Nevertheless, I planted it anyway. The Scabiosa, not the Ivy. I’ve been waging war on that damn Ivy ever since I moved in here. (And this task is made all the more difficult because I react to English Ivy the way most people react to poison ivy). English Ivy is tangible proof that evil exists. Do not plant English Ivy in the United States. There are native groundcovers that will do the job. English Ivy is invasive and it wants nothing more than to damage your house and your fencing and to kill everything in it’s path. You will understand this if you ever have a 40 foot tall tree lean over your house the day after you buy it because it’s been weakened by Ivy. Then you have to pay a lot of money to have what was once a perfectly good tree removed. If I ever catch you planting Ivy I will personally come to your house and remove it. Are we clear on this?

Good.

I added a few more Coreopsis grandiflora (early sunrise variety) because they’re so darn cute. They self-sow nicely but I only had them in one bed so I bought a couple more to fill out another bed. I liked that this bed was all blue and purple flowers but it was a bit too cute that way. Eh, if it looks bad they can always be moved. Butterflies really dig these flowers.
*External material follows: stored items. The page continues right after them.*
* NaLu₂PS₂ (No. 166): r2SCAN ε∞ (r2SCAN) 7.08
* Ba3AsAt3 (Pmmm): r2SCAN ε∞ (r2SCAN) 4.81
* Na2GeP2S6 (P312): r2SCAN ε∞ (r2SCAN) 5.38
* Rb₂SiBrF₅ (No. 129): r2SCAN ε∞ (r2SCAN) 2.07
* LiCuO (I4/mmm): r2SCAN ε∞ (r2SCAN) 5.36
* Pb2ThSi2O8 (P3): r2SCAN ε∞ (r2SCAN) 3.90
* ScAl(OH)₆ (No. 146): r2SCAN ε∞ (r2SCAN) 2.92
* rock-salt AgCl (Fm-3m): r2SCAN ε∞ (r2SCAN) 4.63; vs observed: electronic permittivity 4 (square of refractive index)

At the back end of this bed I put in some lupines because the Hummingbirds like to have little orgies with them. There are few things as enjoyable as sitting quietly, drinking tea, and watching a hummingbird frenzy. Hummingbird feeders attract ants. Lupines don’t. Well, if they do, you have other problems.

The perfect edging plants for this kind of wildflower bed (read: unkempt and sort of Darwinian) are Alaskan Shasta Daisies. Neither Alaskan, nor daisies, I suspect. They are identified at perennials.com as Chrysanthemum weyrichii ‘White Bomb’. Okay, whatever. They’re cute, they don’t take over, and I can ignore them once they’re planted.
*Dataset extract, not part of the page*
Calculated properties

Calculations on Ga8Al3 (C2/m) with r2SCAN yield a spectral width of the indefinite-permittivity range of 0.00 eV and a mean ε2 over 800–2500 nm (interband only, no Drude term) of 93. With r2SCAN, we obtain for orthorhombic intermetallic PtCuAu (No. 63) a spectral width of the indefinite-permittivity range of 0.00 eV and a mean ε2 over 800–2500 nm (interband only, no Drude term) of 29.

I filled in a few spots with some annuals, Gazanias. Some people claim that they can keep these going as perennials. Yeah, maybe in southern Africa, not here. These are really cute because at sunset you can watch their flowers close up, and then in the morning you can watch them open again. This enables you to deny that you’re just sitting and staring into space.

“Don’t bother me now, I’m watching the flowers.”

Gloriosa Daisies are another handy filler. They don’t always self-seed the way they should, but they’re easy to replace and they like to be ignored. I like that in a plant.